The ways I am most familiar with are casket burial and cremation. Scattering cremated ashes is illegal in some areas, while in others it is legal and encouraged. In reading up on cremation, I found that there are some very different ways to handle the ashes. Some of these ideas are typical, while others are pretty unique - and apt for an eccentric character's disposal:
keep inside a display urn or box
keep inside locket
scatter around special, typically outdoor, place
bury underground
ship via helium balloon
disperse via fireworks
place in shotgun shell and shot
drop from plane
send into space
turn into artificial diamond or artificial reef*
Cryonics is another way to store a dead person, but it is in the hopes that the deceased may be reanimated in the future. Halting a corpse's decay is a costly and possibly futile endeavor.
Sky burial, whole body donations, embalming, burning on a pyre, and burial at sea are other ways of permanently displacing human remains. I personally like the idea of a Viking King's send-off.

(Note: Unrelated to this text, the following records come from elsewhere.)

Relaxed structures from a DFT study of an O vacancy near the interface of amorphous Al2O3 on amorphous InGaZnO4

They can include metastable forms and reference structures, such as a clean host or a free molecule. Learned potentials proposed many of the starting structures, and made any amorphous part.

A periodic cell (Al104Ga40In40O315Zn40), relaxed in HSE06:
539
Lattice="11 11 0 -11 11 0 0 0 25.6374" pbc="T T T"
O 0.284 21.065 0.122
Ga -2.655 3.705 0.213
O 7.577 9.48 0.232
O -3.471 9.516 0.303
O 0.247 9.916 0.258
Ga -2.755 14.703 0.334
In 2.626 3.933 0.514
In 2.548 14.954 0.527
O -5.33 7.198 0.647
O 5.682 7.184 0.612
Zn 6.872 11.232 0.662
Zn -7.313 11.503 0.694
Zn 3.509 11.546 0.678
Zn -4.166 11.309 0.79
O -1.991 5.269 1.042
In 3.575 7.519 1.031
In -0.027 6.07 1.142
In -7.458 7.555 1.109
O 1.383 7.673 1.076
In -1.621 9.075 1.087
O -5.145 14.213 1.142
Ga -5.316 16.273 1.065
O -2.01 16.279 1.063
Ga 5.66 16.316 1.081
O 1.328 18.789 1.111
In -1.574 20.121 1.054
O 3.831 5.413 1.234
O 5.793 14.221 1.182
In -0.056 17.146 1.156
O 3.802 16.423 1.302
Zn -0.033 2.699 1.468
O -1.929 2.617 1.565
O -7.707 9.771 1.587
O 3.323 9.81 1.582
O -7.805 13.219 1.708
O 3.044 13.2 1.652
O -1.991 13.648 1.672
Zn -0.094 13.898 1.674
Zn 1.451 9.602 1.83
Zn -9.59 9.816 1.766
O 0.353 11.967 1.763
O 0.921 4.314 2.133
O -5.565 11.451 2.201
O 0.905 15.466 2.185
O 0.712 1.029 2.275
O 5.814 11.278 2.331
O -1.367 7.491 2.512
O 8.886 10.602 2.479
O -1.33 18.518 2.49
O -2.211 10.533 2.578
Ga 5.8 13.104 2.574
Ga -5.72 13.276 2.658
O -4.616 16.561 2.836
O -4.619 5.582 2.861
Zn -2.573 5.753 2.865
Zn -2.573 16.734 2.916
O 4.269 7.686 3.034
O -6.655 7.745 3.105
Ga -0.629 11.278 3.137
Ga -8.766 12.699 3.191
Ga 10.382 11.241 3.293
In -6.694 9.946 3.434
Ga 2.843 12.987 3.449
Zn -2.146 2.854 3.47
O 0.396 9.671 3.482
In 4.261 9.831 3.473
O 0.428 20.665 3.507
O 1.064 6.618 3.59
Zn -2.357 13.762 3.555
O 1.126 17.695 3.684
O 7.169 13.039 3.803
Ga 1.388 4.782 3.897
Ga -0.243 7.886 3.929
O -4.05 12.889 3.858
O 4.595 13.653 3.89
Zn -5.996 15.377 3.882
Ga -0.22 18.919 3.916
Zn 5.02 15.687 4.004
Ga 1.364 15.85 3.969
In 7.36 10.89 4.115
O 2.901 11.311 4.147
O -1.74 4.55 4.225
Zn 2.879 7.043 4.219
In 5.987 7.234 4.232
O -8.099 11.331 4.2
O -1.748 15.441 4.25
In -4.936 7.397 4.325
In -3.466 10.896 4.348
Zn 2.943 18.098 4.292
O 1.674 2.943 4.383
O 6.05 9.318 4.352
O -4.927 9.478 4.389
O 1.625 13.975 4.359
O 3.255 5.118 4.468
O -0.943 1.484 4.593
O -0.973 12.399 4.554
O 3.219 16.15 4.576
O -3.098 17.875 4.949
Zn 1.592 10.107 5.026
O -3.099 6.944 5.105
O 2.96 8.759 5.099
Zn -9.372 10.071 5.067
O -7.98 8.789 5.186
O 8.782 10.078 5.45
Ga -5.059 13.357 5.505
Ga 5.695 13.385 5.502
O -4.772 15.195 5.505
O 6.176 15.182 5.538
Zn 0.08 13.897 5.639
Zn 0.154 2.942 5.701
O -0.29 8.02 5.715
O -2.15 10.016 5.701
O -0.377 19.067 5.707
O 0.912 4.852 5.829
In -2.755 5.014 5.941
O 6.55 11.842 5.914
O 0.833 15.885 5.876
In -2.744 16.013 5.945
O -5.926 6.824 6.122
O 5.083 6.803 6.105
In 2.87 3.907 6.217
O -4.047 11.988 6.206
O -6.719 13.238 6.412
In 2.77 15.003 6.372
In 9.787 11.515 6.53
In -2.367 19.214 6.473
O 4.136 13.293 6.586
Zn 0.356 6.46 6.7
In -2.223 8.174 6.714
O -10.195 10.686 6.722
O 0.88 10.696 6.747
In -1.198 11.489 6.736
Zn 0.284 17.531 6.723
In 3.886 8.244 6.904
In -7.072 8.288 6.973
Zn -8.125 11.904 7.005
O -1.193 2.583 7.115
Zn 2.739 11.898 7.083
O -1.235 13.563 7.119
O 1.587 2.466 7.16
O 1.491 13.507 7.175
O 4.167 10.345 7.27
O -6.736 10.386 7.315
Zn -5.362 16.344 7.347
Zn -5.36 5.369 7.38
O -1.528 6.199 7.365
O -1.622 17.323 7.352
O 1.81 7.624 7.596
O 1.722 18.683 7.644
In 6.368 10.804 7.652
O -3.553 4.42 7.783
O 7.079 8.805 7.756
In -4.501 10.809 7.824
O -3.55 15.416 7.783
O 3.998 4.407 7.896
O -3.913 8.785 7.874
Ga 0.867 9.223 7.885
O 3.986 15.471 7.994
Ga 0.838 20.307 7.955
O 8.431 11.411 8.143
O -0.825 8.845 8.486
O -2.469 11.388 8.464
In 8.101 13.549 8.51
In -2.908 13.552 8.534
Ga -6.576 13.7 8.519
Ga 4.416 13.695 8.547
O -4.916 12.893 8.687
O 6.092 12.877 8.653
O -0.842 20.089 8.708
In 0.294 2.995 8.781
In 0.263 14.027 8.804
Zn -2.39 5.47 9.012
O 4.228 8.296 9.012
Zn -2.46 16.543 8.989
O -6.78 8.326 9.061
O 3.358 12.126 9.089
O -7.642 12.177 9.081
Ga -7.077 10.234 9.195
Ga 3.902 10.181 9.16
O -5.094 6.09 9.276
O 5.922 6.081 9.261
O 1.99 9.723 9.337
O -8.981 9.781 9.357
O 0 12.096 9.547
O -0.018 1.095 9.575
O -1.545 3.756 9.646
Zn 2.275 7.57 9.571
In 6.314 8.119 9.582
O -1.533 14.852 9.635
Zn 2.262 18.596 9.595
In -4.683 8.104 9.68
O 5.72 10.35 9.764
O -5.312 10.411 9.89
O 1.683 3.914 9.992
In 9.388 10.903 9.97
O 1.658 14.912 10.035
Ga -1.009 7.915 10.091
Zn -9.302 11.527 10.133
Zn 1.706 11.493 10.094
O -2.65 7.019 10.223
O -2.685 18.087 10.222
Ga -1.009 18.919 10.183
Ga 4.73 5.292 10.394
O 0.502 6.951 10.425
O -6.471 14.439 10.353
O 4.5 14.421 10.368
Ga 4.693 16.278 10.363
O 0.488 17.938 10.434
In -1.588 11.208 10.469
Zn 6.148 12.202 10.543
Zn -4.945 12.362 10.59
O 8.098 12.459 10.596
O -3.011 12.726 10.697
O 3.24 6.426 10.773
O 3.211 17.413 10.783
Ga 2.874 3.039 11.165
Ga 2.858 14.026 11.192
O -1.247 9.349 11.295
O -1.255 20.384 11.347
In 1.228 5.353 11.594
In 1.212 16.343 11.632
In -1.799 2.83 11.693
O -8.816 12.443 11.719
O 2.19 12.404 11.693
In -1.823 14.079 11.694
O -7.605 9.35 11.874
O 3.394 9.359 11.862
O -5.559 5.915 12.026
O 5.448 5.937 12.045
Zn -3.445 6.238 11.961
Ga -6.779 7.507 11.997
Ga 4.239 7.524 11.996
O -5.096 8.456 11.961
O 5.906 8.483 11.998
Zn -3.488 17.37 11.987
O -0.052 3.72 12.182
O 5.284 12.206 12.241
Zn -5.964 10.322 12.348
O -5.774 12.225 12.287
O -0.032 14.702 12.305
O -2.862 4.493 12.415
Zn 5.003 10.326 12.428
O 2.86 4.272 12.496
O 2.832 15.237 12.547
O -2.895 15.641 12.463
O -0.898 12.028 12.566
O -0.837 1.153 12.842
Ga 0.917 12.249 12.989
Ga 0.99 1.315 13.103
Ga -1.196 8.874 13.089
Ga -1.199 19.954 13.139
O -2.701 7.726 13.214
Ga 2.279 9.099 13.328
O -2.695 18.781 13.258
O 0.548 8.237 13.432
Ga -8.698 9.132 13.359
Zn 4.363 15.884 13.434
Zn 4.355 4.9 13.458
O 3.271 7.353 13.528
O 3.268 18.352 13.535
O 0.556 19.307 13.463
O 0.637 5.574 13.69
Ga -5.04 13.035 13.715
Ga 5.953 13.03 13.702
O 0.596 16.634 13.662
Ga -4.31 8.419 13.767
Ga 6.69 8.458 13.802
O -3.185 13.212 13.795
O 7.799 13.186 13.838
Al 0.002 3.984 13.926
O 1.486 10.734 13.885
O -9.435 10.787 13.944
O -5.122 14.836 14.037
O 5.882 14.834 14.03
Al -3.23 4.048 14.08
O -4.73 10.175 14.069
O 6.255 10.206 14.102
Al 0.068 15.017 14.101
Al -3.256 15.093 14.096
O 0.89 13.449 14.334
O 1.026 2.631 14.367
O -1.498 9.941 14.548
O 9.494 9.95 14.629
Al 0.659 6.958 14.676
In -1.688 12.063 14.746
Al 0.658 17.999 14.675
In 9.317 12.067 14.82
O -1.514 3.867 14.863
O -1.57 14.861 14.861
O -3.527 5.565 15.053
O -7.896 9.227 15.139
O 3.083 9.238 15.109
O -3.545 16.603 15.077
O -5.258 7.591 15.223
Al -7.352 7.499 15.34
Al 3.646 7.522 15.34
O 5.739 7.63 15.252
O 4.139 5.711 15.365
O -5.659 12.45 15.395
O 5.32 12.453 15.384
O 4.129 16.684 15.36
O -0.803 7.232 15.601
Al 1.904 10.437 15.629
O -0.787 18.252 15.638
Al -9.043 10.453 15.683
Al -4.803 10.919 15.67
Al 6.196 10.947 15.699
Al -5.168 5.667 15.827
O 1.983 6.771 15.774
O 3.061 14.383 15.818
O 1.981 17.77 15.772
O 3.079 3.416 15.87
Al -5.171 16.722 15.867
Al -1.182 8.974 16.02
O 0.678 15.257 16.046
Al 1.394 2.544 16.131
Al 2.494 5.065 16.141
Al -2.357 6.476 16.07
Al 1.384 13.508 16.072
Al 2.458 16.037 16.085
Al -2.351 17.505 16.068
Al -1.166 19.987 16.09
O -3.155 11.307 16.201
O 7.834 11.311 16.26
O -8.758 12.021 16.333
O 2.21 11.984 16.306
O -0.467 1.887 16.436
O 0.71 4.271 16.422
O -2.813 8.244 16.35
O 8.191 8.254 16.384
O 0.44 9.666 16.375
Al -6.387 13.773 16.418
Al 4.588 13.756 16.413
O 0.469 20.688 16.397
O -0.506 12.876 16.452
Al -1.156 3.578 16.704
Al -1.207 14.573 16.668
O -5.471 9.742 16.786
O 5.535 9.773 16.82
O -5.25 15.12 16.794
O 5.742 15.09 16.794
Al -4.493 8.205 16.921
Al 6.513 8.237 16.956
O -2.07 5.138 17.219
O -2.933 13.818 17.244
O -2.075 16.156 17.213
O -7.041 7.661 17.299
O 3.969 7.693 17.3
O 8.08 13.811 17.25
O -4.338 6.38 17.361
O -4.356 17.413 17.397
Al -3.716 4.321 17.636
Al -3.718 15.335 17.637
O -8.274 10.181 17.71
O 2.71 10.164 17.709
Al -6.815 9.31 17.837
Al -3.089 12.152 17.752
Al 7.911 12.165 17.8
O 2.6 5.241 17.902
Al 4.184 9.338 17.852
O -6.691 12.947 17.927
O 4.264 12.912 17.915
O 2.511 16.202 17.858
O 1.532 2.539 18.144
Al 0.969 9.58 18.089
Al 2.607 12.038 18.142
O 1.521 13.579 18.051
Al 0.981 20.599 18.101
Al -8.344 12.069 18.161
Al 2.751 6.908 18.349
Al 2.719 17.873 18.326
Al 1.123 4.339 18.497
O -0.684 14.523 18.492
O -0.71 3.482 18.562
O 1.368 7.945 18.56
O -0.807 9.093 18.582
O -4.506 11.531 18.612
Al -0.124 12.798 18.646
Al 1.145 15.303 18.646
O 1.38 18.969 18.585
O -0.817 20.093 18.561
O -4.276 8.488 18.698
O 6.751 8.52 18.734
O 6.486 11.56 18.669
Al -0.092 1.797 18.758
O 0.852 11.213 18.831
O -1.68 11.82 18.753
O 9.336 11.825 18.787
O 0.089 5.751 18.876
O -10.141 11.185 18.915
O 0.118 16.755 18.885
Al -3.8 6.783 19.145
Al -1.544 16.061 19.219
Al -3.789 17.803 19.16
O -3.549 4.749 19.346
Al -1.549 5.04 19.252
Al -0.315 7.435 19.278
O -3.53 15.76 19.341
O -2.051 17.846 19.346
Al -0.299 18.44 19.283
O -2.07 6.83 19.356
Al -5.852 12.526 19.45
Al 5.076 12.506 19.457
O -6.46 9.348 19.625
O 4.556 9.378 19.632
Al -1.516 10.309 19.651
Al 9.492 10.302 19.656
Al -4.616 9.965 19.764
Al 6.383 9.995 19.798
O -7.631 11.897 19.878
O 3.339 11.863 19.89
O 3.439 17.742 19.941
O 3.474 6.787 19.96
O 1.856 4.289 20.294
O -5.068 6.407 20.339
O 1.861 15.245 20.348
O 5.96 6.411 20.363
O 0.441 12.931 20.441
O -4.996 13.817 20.434
O 5.903 13.856 20.401
O -3.008 10.142 20.475
O 8.007 10.177 20.522
O 0.466 1.878 20.577
Al -6.169 7.77 20.741
Al 4.846 7.781 20.743
Al 0.948 11.214 20.72
O 2.017 9.761 20.833
Al -10.017 11.187 20.794
O -5.4 11.367 20.842
Al -4.844 15.639 20.786
Al 6.119 15.662 20.788
Al -7.192 10.501 20.92
O 5.593 11.391 20.908
O -1.228 15.72 20.95
O -1.242 4.684 20.981
Al 2.938 5.496 21.025
O 0.103 7.476 20.997
O -8.9 9.813 20.969
Al 3.711 10.428 20.963
O 0.13 18.477 21.005
O -0.586 10.406 21.098
Al 2.936 16.477 21.055
O -0.533 21.354 21.092
Al 1.341 3.069 21.445
O -4.819 8.8 21.448
O 6.176 8.818 21.453
Al 1.28 14.006 21.487
O 4.362 4.578 21.605
O 4.357 15.59 21.648
Al 6.506 12.768 21.729
Al 0.057 5.789 21.828
Al 1.635 8.185 21.768
Al -4.387 12.678 21.8
Al 0.056 16.775 21.825
Al 1.691 19.139 21.796
O -7.392 8.188 22.023
O 3.615 8.341 21.985
O 1.845 6.319 22.143
Al -3.404 9.617 22.107
Al 7.569 9.595 22.125
O 8.165 13.33 22.202
O -2.726 13.352 22.236
O 1.818 17.258 22.167
O -3.849 4.864 22.306
O -3.812 15.87 22.296
Al -2.181 4.175 22.407
O -8.279 13.415 22.424
Al -2.131 15.195 22.4
O 0.993 11.487 22.523
O 2.674 13.474 22.507
O 0.517 4.018 22.638
O -7.054 10.907 22.713
O 0.425 14.973 22.653
O 3.849 10.956 22.754
O -10.032 11.401 22.826
Al -0.502 21.052 22.818
Al -0.408 10.263 22.881
Al -6.852 14.373 22.883
Al 4.111 14.396 22.935
O -1.988 19.95 22.908
O -1.958 9.091 22.994
O -3.983 11.114 22.964
O -1.204 5.999 23.072
O 7.052 11.101 23.079
O -5.376 13.431 23.091
O 5.562 13.384 23.116
O -1.206 16.917 23.112
O 0.744 8.877 23.273
Al -8.397 11.847 23.28
Al 2.449 11.874 23.312
O 0.728 19.779 23.268
O 5.021 6.492 23.521
O -5.974 6.424 23.62
Al 4.141 7.958 23.609
Al -4.419 5.764 23.741
Al -6.844 7.892 23.655
Al -5.588 10.806 23.714
Al 5.331 10.87 23.727
Al 8.381 12.385 23.707
Al -4.45 16.766 23.699
Al -1.726 7.483 23.773
Al -1.749 18.409 23.792
Al -2.296 12.735 23.863
O 9.792 11.352 23.964
O -1.728 3.625 24.137
O -3.421 7.174 24.229
O -5.62 9.114 24.24
O 5.378 9.159 24.226
O -1.004 11.542 24.183
O -1.7 14.539 24.198
O -3.44 18.152 24.21
Al 0.051 3.845 24.289
Al 0.072 14.938 24.349
O -6.961 14.458 24.646
O 2.823 8.089 24.738
O 4.032 14.488 24.696
Al 0.487 0.639 24.773
O 2.826 19.062 24.769
Al 1.019 8.411 25.008
O -8.699 11.62 24.952
O 2.108 11.553 24.965
Al -5.278 13.656 24.997
Al 5.683 13.673 25.04
Al 1.041 19.408 25.015
O -4.328 4.591 25.11
O -5.764 11.821 25.142
O 7.462 12.936 25.139
O -4.331 15.614 25.068
O 0.382 2.357 25.197
O 0.982 4.967 25.242
O -0.747 7.675 25.241
Al -4.44 8.24 25.233
Al 6.551 8.232 25.197
O 5.16 11.824 25.219
O -3.489 12.97 25.168
O 0.983 16.15 25.224
O -0.764 18.727 25.233
O 0.537 13.588 25.381
Al 0.411 11.756 25.53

Decisions to settle bodily remains is sometimes planned in advance by the deceased, or decided after death by relatives.
Describing how a person's remains are treated after death may shed light on a mystery. For instance, a relative who keeps the victim's ashes in a cardboard box may care more about holding onto all the inherited money instead of building a marble tomb, as the deceased wished. A mother who keeps her daughter's ashes in a vial around her neck probably wasn't the one to off the victim.
Instead of describing the more typical wake and funeral in your stories, consider playing around with a more unique send-off!